“What are you doing that I’m not?” Ken asked.

“Catching perch for one,” I replied, relishing the fact I was ahead three fish to his none.

“You know what I mean. What’s your technique?”

“ I let my worm sink to where I feel soft bottom and twitch my rod tip to give it movement. Then I set the hook if I feel a bite.”

Ken took careful note and hooked the next four yellow perch to erase my early advantage. That’s how fishing works. You transmogrify from expert to novice when a school of biters moves to the other side of the boat.
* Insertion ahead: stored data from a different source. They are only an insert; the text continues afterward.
First-principles data

formula  theory  remark  Allen-Feldman thermal conductivity at 300 K [W/(m·K)]  thermal diffusivity a (T = 300 K) [mm²/s]
Al0.67Si0.33O1.665 glass  r2SCAN+rVV10  a learned potential made the glass; this method failed its lab check; its conductivities tend to be low  1.16  0.531
In0.1Si0.13As0.06S0.71 glass  r2SCAN+rVV10  a learned potential made the glass; this method failed its lab check; its conductivities tend to be low  0.177  0.131
amorphous Al51Si39K10 oxide  r2SCAN+rVV10  a learned potential made the glass; this method failed its lab check; its conductivities tend to be low  0.912  0.476
SiAlOxNy glass (Si:Al = 71:29, O:N = 29:71)  r2SCAN+rVV10  a learned potential made the glass; this method failed its lab check; its conductivities tend to be low  1.34  0.629
Ti0.3Nb0.26Ta0.24Hf0.2O2.25 glass  r2SCAN+rVV10  a learned potential made the glass; this method failed its lab check; its conductivities tend to be low  0.790  0.341
Ge0.28Se0.2S0.52 glass  r2SCAN+rVV10  a learned potential made the glass; this method failed its lab check; its conductivities tend to be low  0.173  0.134
amorphous Sb32Ge25Ga13S30  r2SCAN+rVV10  a learned potential made the glass; this method failed its lab check; its conductivities tend to be low  0.190  0.128
amorphous Si90N10 at 2.528 g/cm³  r2SCAN+rVV10  a learned potential made the glass; this method failed its lab check; its conductivities tend to be low  0.759  0.419
Si0.58Al0.33Ca0.09O1.745 glass  r2SCAN+rVV10  a learned potential made the glass; this method failed its lab check; its conductivities tend to be low  0.947  0.499
SiCaOxNy glass (Si:Ca = 76:24, O:N = 48:52)  r2SCAN+rVV10  a learned potential made the glass; this method failed its lab check; its conductivities tend to be low  1.02  0.501
Si0.91C0.09 glass (density 2.411 g/cm³)  r2SCAN+rVV10  a learned potential made the glass; this method failed its lab check; its conductivities tend to be low  0.740  0.421
Sb0.16Te0.34Se0.5 glass  r2SCAN+rVV10  a learned potential made the glass; this method failed its lab check; its conductivities tend to be low  0.144  0.116
amorphous Al70Sr30 oxide  r2SCAN+rVV10  a learned potential made the glass; this method failed its lab check; its conductivities tend to be low  0.908  0.419
amorphous Si76Zr15Al9 oxide  r2SCAN+rVV10  a learned potential made the glass; the cells have voids; this method failed its lab check; its conductivities tend to be low  0.784  0.445
Si0.56B0.25Ge0.1Li0.09O1.74 glass  r2SCAN+rVV10  a learned potential made the glass; this method failed its lab check; its conductivities tend to be low  0.762  0.439
Hf0.78Si0.22O2 glass  r2SCAN+rVV10  a learned potential made the glass; this method failed its lab check; its conductivities tend to be low  0.704  0.301
amorphous Sn47In44W9 oxide  r2SCAN+rVV10  a learned potential made the glass; this method failed its lab check; its conductivities tend to be low  0.746  0.310
amorphous Ge23Si6Se71  r2SCAN+rVV10  a learned potential made the glass; this method failed its lab check; its conductivities tend to be low  0.137  0.110
Ge0.23Te0.44Se0.33 glass  r2SCAN+rVV10  a learned potential made the glass; this method failed its lab check; its conductivities tend to be low  0.125  0.105
amorphous Sn60Zn40 oxide  r2SCAN+rVV10  a learned potential made the glass; this method failed its lab check; its conductivities tend to be low  0.839  0.324
Al0.62Si0.38O1.69 glass  r2SCAN+rVV10  a learned potential made the glass; this method failed its lab check; its conductivities tend to be low  1.11  0.530
Sb0.45Se0.55 glass  r2SCAN+rVV10  a learned potential made the glass; this method failed its lab check; its conductivities tend to be low  0.173  0.134
amorphous Al60Hf40 oxide  r2SCAN+rVV10  a learned potential made the glass; this method failed its lab check; its conductivities tend to be low  0.970  0.384
Si0.57C0.31N0.12 glass (density 2.736 g/cm³)  r2SCAN+rVV10  a learned potential made the glass; this method failed its lab check; its conductivities tend to be low  1.11  0.554
Sn0.51Zn0.22W0.2Ga0.07O1.945 glass  r2SCAN+rVV10  a learned potential made the glass; this method failed its lab check; its conductivities tend to be low  0.695  0.291
Al0.35Ti0.07Te0.58O1.825 glass  r2SCAN+rVV10  a learned potential made the glass; this method failed its lab check; its conductivities tend to be low  0.568  0.269
Sn0.69Ga0.31O1.845 glass  r2SCAN+rVV10  a learned potential made the glass; this method failed its lab check; its conductivities tend to be low  0.841  0.338
In0.07As0.23S0.7 glass  r2SCAN+rVV10  a learned potential made the glass; this method failed its lab check; its conductivities tend to be low  0.177  0.126
Ti0.68Zr0.32O2 glass  r2SCAN+rVV10  a learned potential made the glass; this method failed its lab check; its conductivities tend to be low  1.10  0.425
Se0.6Sb0.4 glass  r2SCAN+rVV10  a learned potential made the glass; this method failed its lab check; its conductivities tend to be low  0.181  0.139
amorphous Sb12Ge11As6Te71  r2SCAN+rVV10  a learned potential made the glass; this method failed its lab check; its conductivities tend to be low  0.148  0.126
Ge0.34Si0.35Te0.31 glass  r2SCAN+rVV10  a learned potential made the glass; this method failed its lab check; its conductivities tend to be low  0.195  0.141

Semi-trucks whizzed by on busy US 12. A flock of Canada geese honked anxiously overhead. Russian olive and willow banded the backwater’s stark shoreline, leaving openings where a half dozen bank anglers cast worm under slip bobber. A rare interlude from freezing fog had produced a blue-sky day where the damp of decaying leaves hung in still air. A neighbor reported catching a cooler-full of yellow perch over Thanksgiving weekend, providing all the incentive I needed to bring my boat out of winter storage. Some days you need to catch a fish if only to prove you can.

On that unseasonably warm December day, Ken and I caught over 30 perch ranging from 6 to 10 inches long, keeping two dozen of the largest. For reference, a 7-inch perch yields a finger-size filet. Catch three perch of that size and you have enough meat for a robust fish taco. Each perch I hooked put a nice bend in the 42-inch “Bingo Bug” ultra light rod I normally use for ice fishing. Ken held my 6½-foot backup rod after he showed up with fly fishing gear. “A beadhead pattern trolled slow behind a float tube might work in the summer, but a worm jigged near the bottom is more likely to attract perch this time of year,” I told him.

Two winters ago, I ice fished an eastern Washington lake for yellow perch with a friend who grew up in Minnesota. Bob was well prepared: gas power auger to drill holes in thick ice, popup tent for shelter from a cruel winter wind, sonar flasher system to show location of bait relative to fish targets, a five-gallon bucket to hold our catch and for sitting, and a sled to haul it all through deep snow.

Bob drilled several holes over a large area with the notion you never know where perch will show. “You don’t want to freeze your butt waiting for a school to find you,” Bob said, with the confidence of a Midwest angler who had been there, done that.

If you venture on the ice, make sure it is at least four inches thick, has no fractures, and is not separated from the shoreline. Fish with a buddy, have a throw ring or life jacket handy for an emergency, dress in layers, and wear the best pair of insulated boots you can afford.

Yellow perch are year-round biters and often found together with bluegill, crappie, bullhead catfish, and walleye. They were introduced to Pacific Northwest waterways along with a mix of other “white-meated” fishes from Eastern waterways as early as the 1890s. Perch are prolific spawners, which often leads to stunted populations considered a nuisance in lakes managed for trout.

Yellow perch move into the shallows of backchannel sloughs and flooded mouths of Columbia and Snake River tributaries prior to their late winter spawning period. Ken and I fished one such backwater pond off the lower Snake River in early December. Scooteney Reservoir and Moses Lake are other popular southeastern Washington locales for yellow perch. Eastern Oregon lakes with substantial populations of yellow perch include McKay, Owyhee, Bully Creek, and Phillips Reservoirs, some which are already iced over.

There is no minimum length restriction for yellow perch except that self-imposed by your patience and skill with a filet knife. As an aside, a dedicated bank angler once told me “five-inchers taste the best.” Daily bag limits of 25 are in effect for some locations in eastern Washington. With no catch limit in Oregon waters, let your conscience be your guide.

As Harold Blaisdell, author of The Art of Fishing With Worms, wrote, “The real pay zone for perch is a stratum that is a mere foot in depth or thickness, the layer that lies directly above the bottom.” That’s a nice way of stating a certain amount of skill was required to fill our cooler with these tasty panfishes on a balmy winter day. “Looks like fish tacos for dinner,” I told my wife when I walked in the door with a quart-size bag of filets and the smile of a big game hunter.